We are always looking for companies that can become unicorns, but our strategy does not require us to find one to drive top tier returns.

We think this strategy is optimal for an early stage Latin American VC because LatAm’s biggest exits in the modern era are:

  • Nubank at $40B valuation
  • Dlocal, Stone, Pagseguro and Auth0 at $5.5B-$6.5B.
  • Cornershop between $1B-$3B

This math means that, for most VC funds over $150M,  the VC fund's product is not for founders who won’t build a unicorn. Even if the VC invests, they are likely to push founders to take extreme risks that could turn a company that could be a $250M exit into a $0 write off by going hyper growth with poor unit economics instead of building something that changes Latin America, the founder’s life and drives returns for VC funds like Magma.

To be clear, we want the companies that should turn into $1B+ unicorns to do it and we hope to find the next Nubank someday. But founders can solve an industry problem and make a ton of money for themselves, their employees and their investors even if they don’t turn into a $1B+ company.

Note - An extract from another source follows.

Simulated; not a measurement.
{"material": "PdTe on Ge(001)", "family": "metallic compounds on silicon and germanium", "design": {"semiconductor": "Ge", "face": "(001)", "contact": "PdTe"}, "name": "PdTe on Ge(001)", "semiconductor": "Ge", "semiconductor_face": "(001)", "contact": "PdTe", "contact_structure": "relaxed from COD 1538227", "contact_space_group": "P6_3/mmc", "spin": "none, so any magnetic order is left out", "terminating_element": null, "segregated_element": null, "method": "Periodic cells of alternating semiconductor and contact, each with two interfaces and its own orientation of the contact, which takes the strain. The learned potential PET-MAD chose each cell's endings and arrangement. Our DFT code then relaxed all but the semiconductor's middle in r²SCAN (PAW, 480 eV). A barrier joins r²SCAN's Fermi level to the bulk's HSE06 band edges through the electrostatic potential in that middle, with spin–orbit coupling in the valence edge. It and the interface energy are means of the cell's two interfaces. The interface energy is against the bulk semiconductor and the strained contact, whose strain energy is the learned potential's, at the chemical potentials given, which are in the middle of any range that is left free, and against the pure element for any added atoms. That with no reservoir has each cell at the potentials that favour it least, of those that the two crystals allow. A relaxation has settled once its forces are under 0.12 eV/Å and the next step promises under 0.03 eV, or once they are under 0.35 eV/Å and two steps have gained under 0.03 eV.", "check_against_measurements": {"summary": "This method failed its comparison with measurements on such contacts. Against published barriers of 12 compound contacts on Si and Ge, half of them sputtered nitrides and most with one reading, it was 0.30 eV off (root mean square). The difference between two contacts was 0.36 eV off, which is worse than the 0.26 eV of predicting none, and had the right sign in only 7 of 18 pairs that differ by 0.2 eV or more. Three of the nitrides, including the worst miss, had an amorphous layer at the interface, which the calculation lacks, but it fails without them too. SiGe and interface energies are unchecked. So these values are this method's, and aren't known to be a real contact's.", "properties": {}}, "known_limit": "In the comparison with measurements, six of the seven contacts on Ge whose electron barriers were calculated under 0.35 eV measure 0.49 to 0.60 eV. So a low calculated electron barrier on Ge, or a high one for holes, is probably not a real contact's.", "notes": ["every interface is clean and at 0 K; the search lets the outer 3 to 4 Å of each crystal mix, which for a reactive metal can take up most or all of the contact, as that may be only 11 Å thick", "the search is short and can miss the lowest arrangement, and the barriers have no image lowering or band bending", "the k-mesh is shifted to leave out the zone's centre, so states at a band's very edge aren't sampled; a negative barrier means that the Fermi level lies in the band, and its size is rough", "VASP supplied the band edges' small steps from the k-mesh to the true extrema, and the spin–orbit shift"], "caution": "Some of these results are doubtful; see the notes after them.", "electron_barrier_eV": 0.65, "hole_barrier_eV": 0.0, "hse06_band_gap_eV": 0.65, "interface_energy_J_per_m2": 0.57, "interface_energy_with_no_reservoir_J_per_m2": 0.69, "values_are": "means over the cells", "cells_without_a_result": 0, "barrier_standard_error_eV": 0.07, "barrier_standard_error_is": "from the 0.14 eV by which such a contact's cells usually scatter", "chemical_potentials_against_the_elements_eV": {"Ge": 0.0, "Pd": -0.36, "Te": -0.36}, "cells": [{"contact_face": "(10-10)", "contact_strains_percent": [4.9, -4.0], "area_angstrom2": 96.6, "formula": "Ge100Pd31Te27", "electron_barrier_eV": 0.67, "hole_barrier_eV": -0.02, "interface_energy_J_per_m2": 0.5, "rough_electron_barriers_at_the_semiconductors_upper_and_lower_faces_from_the_field_in_its_middle_eV": [0.62, 0.72], "k_mesh": [4, 2, 1], "largest_force_eV_per_angstrom": 0.105, "relaxation_settled": true, "thickest_mixed_layer_angstrom": 0.0, "contact_atoms": 58, "contact_atoms_over_3.6_angstrom_from_the_semiconductors": 38, "structure_from_the_learned_potential": {"lattice_angstrom": [[8.027, 0.0, 0.0], [0.0, 12.04, 0.0], [-2.007, -1.769, 36.723]], "species": ["Te", "Te", "Te", "Te", "Pd", "Pd", "Pd", "Pd", "Pd", "Pd", "Pd", "Te", "Te", "Te", "Ge", "Ge", "Ge", "Ge", "Ge", "Ge", "Ge", "Ge", "Ge", "Ge", "Ge", "Ge", "Ge", "Ge", "Ge", "Ge", "Ge", "Ge", "Ge", "Ge", "Ge", "Ge", "Ge", "Ge", "Ge", "Ge", "Ge", "Ge", "Ge", "Ge", "Ge", "Ge", "Ge", "Ge", "Ge", "Ge", "Ge", "Ge", "Ge", "Ge", "Ge", "Ge", "Ge", "Ge", "Ge", "Ge", "Ge", "Ge", "Ge", "Ge", "Ge", "Ge", "Ge", "Ge", "Ge", "Ge", "Ge", "Ge", "Ge", "Ge", "Ge", "Ge", "Ge", "Ge", "Ge", "Ge", "Ge", "Ge", "Ge", "Ge", "Ge", "Ge", "Ge", "Ge", "Ge", "Ge", "Ge", "Ge", "Ge", "Ge", "Ge", "Ge", "Ge", "Ge", "Ge", "Ge", "Ge", "Ge", "Ge", "Ge", "Ge", "Ge", "Ge", "Ge", "Ge", "Ge", "Ge", "Ge", "Ge", "Ge", "Pd", "Pd", "Pd", "Pd", "Pd", "Pd", "Pd", "Pd", "Te", "Te", "Te", "Te", "Te", "Te", "Te", "Te", "Pd", "Pd", "Pd", "Pd", "Pd", "Pd", "Pd", "Pd", "Te", "Te", "Te", "Te", "Te", "Te", "Te", "Te", "Pd", "Pd", "Pd", "Pd", "Pd", "Pd", "Pd", "Pd", "Te", "Te", "Te", "Te"], "cartesian_positions_angstrom": [[2.012, 10.721, -15.006], [6.04, 10.766, -14.929], [1.997, 4.885, -14.831], [6.003, 4.798, -14.771], [8.039, 9.323, -13.77], [4.024, 9.455, -13.743], [4.016, 6.407, -13.756], [8.011, 6.441, -13.733], [3.962, 3.529, -13.274], [0.02, 3.654, -13.296], [3.23, 0.421, -13.013], [0.437, 0.637, -12.755], [5.977, 7.931, -12.649], [2.057, 7.922, -12.643], [3.955, 10.666, -11.558], [4.008, 5.248, -11.518], [0.044, 10.34, -11.492], [8.035, 5.319, -11.449], [3.969, 2.034, -11.374], [0.049, 2.562, -11.034], [5.978, 10.184, -10.128], [5.992, 5.836, -10.09], [2.041, 5.837, -10.069], [2.052, 10.092, -10.055], [5.962, 2.037, -9.896], [2.098, 2.109, -9.766], [6.007, 8.019, -8.762], [2.025, 7.979, -8.711], [6.039, 12.05, -8.513], [1.996, 12.034, -8.514], [5.984, 4.01, -8.442], [2.048, 4.069, -8.364], [8.019, 8.013, -7.243], [4.026, 8.023, -7.221], [4.015, 12.036, -7.102], 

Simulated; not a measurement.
{"material": "P6₃/mmc WSe₂(0001) on C2/c CaGa₄O₇(20-1)", "family": "junctions of semiconductors and insulators", "design": {"substrate": "CaGa4O7", "film": "WSe2", "fit": 1}, "method": "One abrupt interface between two stoichiometric slabs in vacuum, at 0 K, with the film strained to the substrate. Indices are on the axes of each space group's standard setting. Each crystal was relaxed beforehand in r²SCAN+rVV10 in VASP. The learned potential PET-MAD ranked its faces and endings, and with D3 chose the arrangement, and but for magnetic metals and some other magnets set the film's thinning and inner displacements and each slab's far face, which DFT holds as they are. r²SCAN+rVV10 in our DFT code (PAW, 480 eV, dipole correction) relaxed up to 6 Å on each side of the interface, and the same atoms of each slab alone, for up to three pairs of endings. The values are those of the pair with the highest work of separation less the cost of its two cuts, which is the potential's less what the bare slabs gain in DFT. Band edges are those of the unstrained bulk crystals in HSE06, plus any spin–orbit shift from r²SCAN in VASP, lined up by the atoms' potentials in each slab's middle, and followed to the interface along any field there.", "check_against_measurements": {"summary": "The valence offsets were compared with published measurements on 103 pairs, whatever face was measured, and the conduction offsets on 40, many of them derived from measured gaps. They were 0.91 and 0.93 eV off (root mean square). Half of the valence offsets were within 0.38 eV, but 19 missed by over 1 eV, and the worst by 3.9 eV. Sorted afterwards, those with a face that is said to be made neutral by a partly filled plane, or with a warning of a field, did no better than predicting no change, and those with a gap of over 6 eV were about 1.2 eV off. The work and the dipole are unchecked. About a fifth of the library was added after this comparison: most of its magnets, ordered alloys and semimetals, every crystal of over 24 atoms, and those with Pr, Nd or a noble gas.", "properties": {"valence offset": {"bar": "missed, with a mean error in a change of 0.92 eV, against a bar of 0.35 and 1.76 for predicting no change", "least_change_taken_as_resolved": "0.95 eV"}, "conduction offset": {"bar": "missed, with a mean error in a change of 0.70 eV, against a bar of 0.35 and 1.42 for predicting no change", "least_change_taken_as_resolved": "0.95 eV"}}}, "warnings": ["Nothing tests how far the two crystals would react in time, or whether this interface could be grown. Other faces, endings or oxygen contents can give very different values."], "caution": "Some of these results are doubtful; see the notes after them.", "substrate": {"formula": "CaGa4O7", "space_group": "C2/c", "lattice_lengths_A": [13.099, 9.117, 5.619], "face": "(20-1)", "cells_in_the_ending": 1, "outer_planes_before_relaxing": "Ga₂, O₂ at 0.6 Å, CaO₂ at 1.1 Å, O₂ at 1.6 Å (the cut goes through a plane of Ga₄, and leaves it partly filled, with Ga₂)", "on_the_relaxed_bare_face": "each element's outermost atom lies at a depth of 0.0 Å for O, 0.4 Å for Ga and 0.4 Å for Ca", "hse06_gap_eV": 4.48, "r2scan_rvv10_gap_without_spin_orbit_coupling_eV": 3.27, "spin_orbit_coupling_included": true, "bare_ionisation_energy_eV": 7.5, "bare_electron_affinity_eV": 3.01}, "film": {"formula": "WSe2", "space_group": "P6_3/mmc", "lattice_lengths_A": [3.299, 3.299, 13.083], "face": "(0001)", "cells_in_the_ending": 1, "outer_planes_before_relaxing": "Se, W at 1.7 Å", "on_the_relaxed_bare_face": "each element's outermost atom lies at a depth of 0.0 Å for Se and 1.6 Å for W", "note": "The lattice lengths are the unstrained crystal's, and the bare levels the strained film's.", "hse06_gap_eV": 1.42, "r2scan_rvv10_gap_without_spin_orbit_coupling_eV": 1.12, "spin_orbit_coupling_included": true, "bare_ionisation_energy_eV": 5.18, "bare_electron_affinity_eV": 3.77}, "fit": "7 cells of WSe₂(0001) on 1 of CaGa₄O₇(20-1), with [1-540] along [112], in 68.0 Å² and 180 atoms; the film is strained by +4.5% and −1.4% in the plane and −0.3% along its normal", "values": {"valence_offset_eV": 1.02, "conduction_offset_eV": -2.05, "work_of_separation_J_per_m2": 0.05, "shortest_distance_across_A": 2.65, "interface_dipole_eV": -1.29, "alignment": "straddling (type I), with the lower conduction edge in WSe₂ and the higher valence edge in WSe₂"}, "standard_errors": {}, "definitions": {"valence_offset_eV": "The film's valence edge less the substrate's.", "conduction_offset_eV": "The film's conduction edge less the substrate's.", "work_of_separation_J_per_m2": "The energy to part the interface into two relaxed slabs, with the film still strained.", "shortest_distance_across_A": "The shortest distance between an atom of the substrate and one of the film.", "interface_dipole_eV": "How far joining raises the film's levels against the substrate's, from where a common vacuum level puts them."}, "search": ["the learned potential PET-MAD, with D3's dispersion, relaxed 32 placings, and has a work of separation of 0.09 J/m² for this one", "CaGa₄O₇ ends, before relaxing and in one cell of its face, in Ga₂, O₂ at 0.6 Å, CaO₂ at 1.1 Å, O₂ at 1.6 Å (the cut goes through a plane of Ga₄, and leaves it partly filled, with Ga₂)", "WSe₂ ends, before relaxing and in one cell of its face, in Se, W at 1.7 Å"], "other_endings": [], "bonding": "shortest distance across 2.65 Å (Se–Ga, the film's atom first); contacts within 1.17 times their covalent radii and 0.7 Å of both atoms' shortest: Se–Ga 2.9 per nm² at 2.65–2.71 Å, Se–Ca 1.5 per nm² at 3.35 Å", "structure": {"cell_A": [[8.737, 0.0, 0.0], [3.98, 7.778, 0.0], [0.0, 0.0, 60.48]], "symbols": "Ga Ga O O O Ca O O O O Ga Ga Ga Ga O O O Ca O O O O Ga Ga Ga Ga O O O Ca O O O O Ga Ga Ga Ga O O O Ca O O O O Ga Ga Ga Ga O O O Ca O O O O Ga Ga Ga Ga O O O Ca O O O O Ga Ga Ga Ga O O O Ca O O O O Ga Ga Ga Ga O O O Ca O O O O Ga Ga Se W Se Se W Se Se W Se Se W Se Se W Se Se W Se Se W Se Se W Se Se W Se Se W Se Se W Se Se W Se Se W Se Se W Se Se W Se Se W Se Se W Se Se W Se Se W Se Se W Se Se W Se Se W Se Se W Se Se W Se Se W Se Se W Se Se W Se Se W Se", "substrate_atoms": 96, "positions_from_the_learned_potential_A": [[7.33, 5.47, 8.86], [5.01, 7.26, 8.77], [6.1, 6.18, 7.84], [1.76, 1.06, 9.17], [3.52, 6.62, 9.42], [4.21, 1.07, 9.68], [8.73, 6.38, 9.52], [7.61, 4.02, 9.89], [4.65, 3.27, 10.19], [6.4, 1.18, 10.25], [6.32, 2.95, 10.76], [9.12, 5.04, 10.81], [11.44, 7.6, 10.71], [1.41, 1.77, 10.86], [10.17, 3.58, 11.06], [3.01, 1.19, 11.56], [8.84, 0.71, 11.7], [3.53, 4.3, 11.78], [10.7, 6.25, 11.76], [8.19, 5.68, 12.32], [6.59, 3.27, 12.55], [5.1, 5.8, 12.72], [6.69, 4.99, 13.16], [9.57, 6.57, 13.21], [4.61, 7.48, 13.19], [3.53, 1.27, 13.28], [5.1, 0.45, 13.67], [3.7, 3.01, 13.82], [2.01, 0.55, 14.11], [6.73, 1.92, 14.37], [11.94, 7.7, 14.37], [10.11, 5.5, 14.64], [7.18, 5.1, 14.92], [8.79, 2.7, 15.11], [8.82, 4.47, 15.53], [11.51, 6.37, 15.56], [1.27, 1.45, 15.57], [3.96, 3.34, 15.6], [3.99, 5.12, 16.02], [5.6, 2.72, 16.21], [2.67, 2.31, 16.49], [6.05, 5.89, 16.76], [0.84, 0.11, 16.76], [10.77, 7.27, 17.02], [9.07, 4.85, 17.31], [7.67, 7.37, 17.5], [9.26, 6.58, 17.92], [8.2, 0.34, 17.95], [3.13, 1.24, 17.96], [6.05, 2.78, 17.99], [7.64, 2.0, 18.4], [6.24, 4.52, 18.6], [4.54, 2.1, 18.88], [9.27, 3.47, 19.14], [1.75, 1.47, 19.14], [3.91, 7.05, 19.41], [9.72, 6.64, 19.69], [2.58, 4.25, 19.89], [11.35, 6.02, 20.3], [1.32, 0.14, 20.33], [3.8, 3.0, 20.34], [6.49, 4.89, 20.37], [6.52, 6.66, 20.79], [8.13, 4.27, 20.98], [5.2, 3.86, 21.26], [8.58, 7.44, 21.53], [3.37, 1.66, 21.53], [0.59, 1.06, 21.75], [11.59, 6.39, 22.07], [6.22, 1.13, 22.2], [7.81, 0.35, 22.62], [1.97, 1.89, 22.71], [5.7, 2.77, 22.69], [8.57, 4.35, 22.76], [10.17, 3.55, 23.15], [8.73, 6.08, 23.37], [7.09, 3.61, 23.61], [2.96, 5.05, 24.03], [4.5, 3.1, 24.07], [2.55, 0.88, 24.16], [8.37, 0.51, 24.33], [5.11, 5.8, 24.4], [5.22, 7.52, 24.88], [3.91, 1.78, 25.23], [6.07, 4.4, 24.98], [9.0, 6.4, 25.18], [4.99, 0.42, 25.68], [10.69, 6.1, 25.71], [7.67, 5.32, 25.96], [7.22, 0.48, 26.24], [5.99, 3.31, 26.46], [2.92, 2.67, 26.48], [1.13, 0.04, 26.68], [8.56, 2.38, 27.17], [1.51, 1.77, 26.99], [7.61, 3.87, 27.04], [3.93, 4.62, 52.64], [4.65, 2.79, 51.0], [3.93, 4.62, 49.35], [4.62, 2.84, 46.02], [3.9, 4.67, 44.37], [4.62, 2.84, 42.72], [3.91, 4.67, 39.49], [4.63, 2.84, 37.84], [3.91, 4.67, 36.19], [4.6, 2.94, 32.87], [3.88, 4.76, 31.21], [4.59, 2.93, 29.55], [3.47, 1.29, 52.64], [8.17, 7.24, 51.0], [3.47, 1.29, 49.35], [8.15, 7.28, 46.02], [3.45, 1.34, 44.37], [8.15, 7.28, 42.72], [3.46, 1.34, 39.49], [8.15, 7.28, 37.84], [3.46, 1.34, 36.19], [8.13, 7.37, 32.88], [3.46, 1.42, 31.23], [8.12, 7.38, 29.56], [9.6, 3.51, 52.64], [1.58, 1.68, 51.0], [9.6, 3.51, 49.35], [1.56, 1.73, 46.02], [9.58, 3.56, 44.37], [1.56, 1.73, 42.72], [9.59, 3.56, 39.49], [1.57, 1.73, 37.84], [9.59, 3.56, 36.19], [1.54, 1.82, 32.85], [9.57, 3.68, 31.21], [1.57, 1.81, 29.64], [0.41, 0.18, 52.64], [5.1, 6.12, 51.0], [0.41, 0.18, 49.35], [5.08, 6.17, 46.02], [0.38, 0.23, 44.37], [5.08, 6.17, 42.72], [0.39, 0.23, 39.49], [5.09, 6.17, 37.84], [0.39, 0.23, 36.19], [5.05, 6.26, 32.87], [0.36, 0.28, 31.22], [5.05, 6.25, 29.56], [6.54, 2.4, 52.64], [7.25, 0.57, 51.0], [6.54, 2.4, 49.35], [7.23, 0.62, 46.02], [6.51, 2.45, 44.37], [7.23, 0.62, 42.72], [6.52, 2.45, 39.49], [7.24, 0.61, 37.84], [6.52, 2.45, 36.19], [7.2, 0.71, 32.84], [6.46, 2.55, 31.21], [7.2, 0.7, 29.58], [10.06, 6.85, 52.64], [10.78, 5.01, 51.0], [10.06, 6.84, 49.35], [10.75, 5.06, 46.02], [10.03, 6.9, 44.37], [10.75, 5.06, 42.72], [10.04, 6.89, 39.49], [10.76, 5.06, 37.84], [10.04, 6.89, 36.19], [10.74, 5.16, 32.86], [10.0, 6.97, 31.21], [10.74, 5.16, 29.55], [7.0, 5.74, 52.64], [7.71, 3.9, 51.0], [6.99, 5.73, 49.35], [7.69, 3.95, 46.02], [6.97, 5.78, 44.37], [7.69, 3.95, 42.72], [6.98, 5.78, 39.49], [7.7, 3.95, 37.84], [6.98, 5.78, 36.19], [7.66, 4.05, 32.84], [6.93, 5.92, 31.23], [7.65, 4.09, 29.62]], "relaxed_positions_A": [[7.33, 5.47, 8.86], [5.01, 7.26, 8.77], [6.1, 6.18, 7.84], [1.76, 1.06, 9.17], [3.52, 6.62, 9.42], [4.21, 1.07, 9.68], [8.73, 6.38, 9.52], [7.61, 4.02, 9.89], [4.65, 3.27, 10.19], [6.4, 1.18, 10.25], [6.32, 2.95, 10.76], [9.12, 5.04, 10.81], [11.44, 7.6, 10.71], [1.41, 1.77, 10.86], [10.17, 3.58, 11.06], [3.01, 1.19, 11.56], [8.84, 0.71, 11.7], [3.53, 4.3, 11.78], [10.7, 6.25, 11.76], [8.19, 5.68, 12.32], [6.59, 3.27, 12.55], [5.1, 5.8, 12.72], [6.69, 4.99, 13.16], [9.57, 6.57, 13.21], [4.61, 7.48, 13.19], [3.53, 1.27, 13.28], [5.1, 0.45, 13.67], [3.7, 3.01, 13.82], [2.01, 0.55, 14.11], [6.73, 1.92, 14.37], [11.94, 7.7, 14.37], [10.11, 5.5, 14.64], [7.18, 5.1, 14.92], [8.79, 2.7, 15.11], [8.82, 4.47, 15.53], [11.51, 6.37, 15.56], [1.27, 1.45, 15.57], [3.96, 3.34, 15.6], [3.99, 5.12, 16.02], [5.6, 2.72, 16.21], [2.67, 2.31, 16.49], [6.05, 5.89, 16.76], [0.84, 0.11, 16.76], [10.77, 7.27, 17.02], [9.07, 4.85, 17.31], [7.67, 7.37, 17.5], [9.26, 6.58, 17.92], [8.2, 0.34, 17.95], [3.13, 1.24, 17.96], [6.05, 2.78, 17.99], [7.64, 2.0, 18.4], [6.24, 4.52, 18.6], [4.54, 2.1, 18.88], [9.27, 3.47, 19.14], [1.75, 1.47, 19.14], [3.91, 7.05, 19.41], [9.72, 6.64, 19.69], [2.58, 4.25, 19.89], [11.35, 6.02, 20.3], [1.32, 0.14, 20.33], [3.8, 3.0, 20.34], [6.49, 4.89, 20.37], [6.52, 6.66, 20.79], [8.13, 4.27, 20.98], [5.2, 3.86, 21.26], [8.58, 7.44, 21.53], [3.37, 1.66, 21.53], [0.59, 1.06, 21.76], [11.59, 6.39, 22.07], [6.21, 1.12, 22.22], [7.81, 0.35, 22.61], [1.98, 1.89, 22.71], [5.7, 2.77, 22.68], [8.57, 4.35, 22.76], [10.17, 3.55, 23.18], [8.73, 6.08, 23.37], [7.1, 3.6, 23.61], [2.95, 5.06, 24.01], [4.51, 3.11, 24.08], [2.53, 0.9, 24.19], [8.37, 0.5, 24.33], [5.11, 5.79, 24.4], [5.21, 7.51, 24.88], [3.92, 1.78, 25.24], [6.04, 4.37, 24.97], [8.99, 6.4, 25.18], [4.99, 0.41, 25.68], [10.69, 6.09, 25.72], [7.65, 5.33, 25.97], [7.21, 0.48, 26.23], [6.02, 3.26, 26.45], [2.97, 2.64, 26.54], [1.11, 0.03, 26.69], [8.59, 2.38, 27.25], [1.51, 1.76, 26.93], [7.64, 3.85, 26.98], [3.91, 4.67, 52.55], [4.63, 2.84, 50.9], [3.91, 4.67, 49.26], [4.6, 2.89, 45.93], [3.89, 4.72, 44.28], [4.6, 2.89, 42.63], [3.9, 4.72, 39.4], [4.61, 2.89, 37.75], [3.9, 4.72, 36.1], [4.64, 2.95, 32.88], [3.92, 4.77, 31.21], [4.63, 2.94, 29.55], [3.46, 1.34, 52.55], [8.15, 7.28, 50.9], [3.45, 1.34, 49.26], [8.13, 7.33, 45.93], [3.43, 1.39, 44.28], [8.13, 7.33, 42.63], [3.44, 1.39, 39.4], [8.14, 7.33, 37.75], [3.44, 1.39, 36.1], [8.17, 7.39, 32.88], [3.49, 1.44, 31.23], [8.16, 7.4, 29.56], [9.59, 3.56, 52.55], [1.56, 1.73, 50.9], [9.58, 3.56, 49.26], [1.54, 1.78, 45.93], [9.56, 3.61, 44.28], [1.54, 1.78, 42.63], [9.57, 3.61, 39.4], [1.55, 1.77, 37.75], [9.57, 3.61, 36.1], [1.57, 1.83, 32.86], [9.6, 3.68, 31.22], [1.6, 1.82, 29.63], [0.39, 0.23, 52.55], [5.09, 6.17, 50.9], [0.39, 0.22, 49.26], [5.06, 6.22, 45.93], [0.36, 0.28, 44.28], [5.06, 6.22, 42.63], [0.37, 0.28, 39.4], [5.07, 6.22, 37.75], [0.37, 0.27, 36.1], [5.08, 6.28, 32.88], [0.39, 0.31, 31.22], [5.08, 6.27, 29.55], [6.52, 2.45, 52.55], [7.24, 0.62, 50.9], [6.52, 2.45, 49.26], [7.21, 0.67, 45.93], [6.49, 2.5, 44.28], [7.21, 0.67, 42.63], [6.5, 2.5, 39.4], [7.22, 0.66, 37.75], [6.5, 2.5, 36.1], [7.23, 0.72, 32.86], [6.5, 2.55, 31.21], [7.23, 0.71, 29.57], [10.04, 6.9, 52.55], [10.76, 5.06, 50.9], [10.04, 6.89, 49.26], [10.73, 5.11, 45.93], [10.02, 6.94, 44.28], [10.73, 5.11, 42.63], [10.03, 6.94, 39.4], [10.74, 5.11, 37.75], [10.03, 6.94, 36.1], [10.77, 5.16, 32.87], [10.04, 6.98, 31.22], [10.77, 5.16, 29.55], [6.98, 5.78, 52.55], [7.69, 3.95, 50.9], [6.98, 5.78, 49.26], [7.67, 4.0, 45.93], [6.95, 5.83, 44.28], [7.67, 4.0, 42.63], [6.96, 5.83, 39.4], [7.68, 4.0, 37.75], [6.96, 5.83, 36.1], [7.69, 4.06, 32.85], [6.96, 5.93, 31.23], [7.68, 4.1, 29.62]], "largest_force_eV_per_A": 0.057}, "notes_on_the_results": {"warnings": ["CaGa₄O₇'s bare levels, and so the dipole, are those of its partly filled plane, and may be far from a real surface's. So may the line-up, where the crystals hardly bond.", "Alone, the slab of CaGa₄O₇ has rearranged, moving an atom of Ga by 1.9 Å. Its bare levels are that slab's, and the work is measured against it."]}, "run_times": ["structure search with the learned potential PET-MAD and D3 (180 atoms): 348 s on 16 vCPUs (Intel Xeon).", "r²SCAN+rVV10 potentials and edges of a bulk crystal in our DFT code, 2 runs (6 to 24 atoms): 6 to 10 s each on 16 vCPUs (AMD EPYC).", "HSE06 band edges of a bulk crystal in our DFT code (24 atoms): 11 s on 60 vCPUs (AMD EPYC).", "HSE06 band edges of a bulk crystal in our DFT code (6 atoms): 15 s on 16 vCPUs (AMD EPYC).", "r²SCAN+rVV10 relaxation of a slab in our DFT code, 3 runs (84 to 180 atoms): 62 to 1,426 s each on 16 vCPUs (AMD EPYC, Intel Xeon).", "r²SCAN+rVV10 single point of a slab in our DFT code (180 atoms): 360 s on 60 vCPUs (Intel Xeon).", "r²SCAN+rVV10 single point of a slab in our DFT code, 2 runs (84 to 96 atoms): 114 to 126 s each on 16 vCPUs (AMD EPYC)."]}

Conclusions: Turmoil in the markets, some founders are not reacting fast enough; lower valuations are a big opportunity to buy more ownership in great companies

We strongly believe that Latin America’s tech sector will continue to grow and many of the companies that figure out how to build sustainable, fast growing companies will drive returns over this cycle.

We expect the fundraising environment for startups to be complex for the next few quarters, but we believe our portfolio is well positioned. We won’t come out unscathed, and we expect some write offs and down rounds, consistent with the risk we take as a VC fund. We’re continuing to do the hard work with portfolio companies, having tough conversations with founders and pushing them to be more conservative about their future fundraising prospects and be more likely to control their own destinies in the current market. 

For Fund 4, we continue to see more and better opportunities at Seed and Series A compared to pre-seed. We expect to see an increasing wave of deal flow in Q3/Q4 as more companies start to come back to market.

With tourist capital gone, and a higher caliber of founders starting new companies during a downturn, we are open for business, in the market, and staying disciplined to find the best founders who are building the next generation of top tier companies that can help us drive the returns we want for our LPs.